In 1980 when young Stacy Lattisaw belted out the hit song, “Let Me Be Your Angel”, she had no idea that the lyrics would be prophetic.
Fast forward to today, we have Stacy Lattisaw-Jackson, the Minister and Motivational Speaker, CEO, wife of 19 years and mother of two teenagers. Speaking to Stacy was gratifying because she knows where she’s been, what she has, and where she’s going. Her purpose and passion was clear as she told me “I’m Not the Same Girl” which is the name of her book. “The closer I get to God the more I know what his plan is for me”. Stacy is the CEO of Believer’s Building Bridges; her company published her book and is also the home to her Youth Empowerment Program. Stacy is on a mission to reach children. She holds conferences and youth events, encouraging children to finish school, convincing them that they don’t have to follow the crowd. She challenges them to stand up and be leaders. She also teaches on the principle of integrity and not being afraid to support abstinence. “There are not a lot of role models for our children today, so I try my best to stand in the gap for a lot of them”. Her heart goes out to those that are being bullied “I had a hard time in school. Because I was very light, I was called white girl and yellow girl. I was quiet, shy and somewhat timid, so people took it as being stuck up.” Unfortunately, after she became a child star it got worse. “You know when you reach a certain level of success everyone is not happy for you. And a lot of time the opposition comes from our own people.” Not only did she have to worry about students, but now she had teachers joining in, “I was 15 and grown women would look me up and down and talk about what I had on to each other.
“I would turn in my test papers and they would say they couldn’t find it; anything to harass me.” Eventually Stacy’s parents had enough and decided to home school her. She went on to be a star.
After her crossover, mainstream status with “Love on a Two Way Street”, “Miracles” and “Let Me be your Angel”, Stacy was taken under Narada Michael Walden’s wings producing five hit albums that led to her signing with Motown in 1986.
It was at this time that Stacy begun to see things that disheartened her. “I realized that I was deep within an industry that had a lot of crooked people in it.” “My daughter Kayla wants to get into the industry, she sings and writes songs. But I will not push her out there; in fact, I encourage her to wait until she gets a little older. I want her to enjoy her childhood and prepare for the industry life.” Stacy said, “I had an enjoyable experience being a child star but it’s a lot if you are not prepared.”

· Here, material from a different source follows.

According to RPBE on rescaled PBEsol geometries, (0001) cleavage with Mg replacing Co atoms at the fracture plane in Co (P6_3/mmc) (Mg areal density 4.78 nm⁻², i.e. 1 per 4 in-plane primitive cells, uncharged cell, interlayer spacing 1.98 Å at the cut) (remark: the same calculation in PBEsol missed its lab check) has a segregation energy per Mg atom from the bulk to the relaxed fracture surface (negative for an embrittler) of -1.27 eV and a relaxed (W_sep − W_sep,pure)/W_sep,pure of -24.4 %.

According to PBEsol on rescaled r2SCAN geometries, (111) cleavage with Mg replacing Si atoms at the fracture plane in Si (Fd-3m) (Mg areal density 1.95 nm⁻², i.e. 1 per 4 in-plane primitive cells, uncharged cell, interlayer spacing 2.36 Å at the cut) (remark: not checked against measurements; may depend on the slab's thickness; less certain, as the guest may lift the face's reconstruction) has a segregation energy per Mg atom from the bulk to the relaxed fracture surface (negative for an embrittler) of -2.36 eV, a relaxed (W_sep − W_sep,pure)/W_sep,pure of -26.1 % and an energy per unit cross-sectional area to cleave into two relaxed surfaces of 2.10 J/m2.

I understand a lot of what Michael Jackson went through as a child star. “I was fortunate to open up for the Jackson Family tour which was a huge opportunity for me. I actually got a chance to talk with Michael, a time that I will cherish as long as I live.” She reflected on the childhood she never had. “I didn’t know how much I missed growing up until one day when I took my son Kevin to one of his games. I was sitting in the car just watching them have teenage fun and my mind took me back. I realized that I never went to any school dances, or proms, and never attended any school games. I was crushed and cried right there in the car.”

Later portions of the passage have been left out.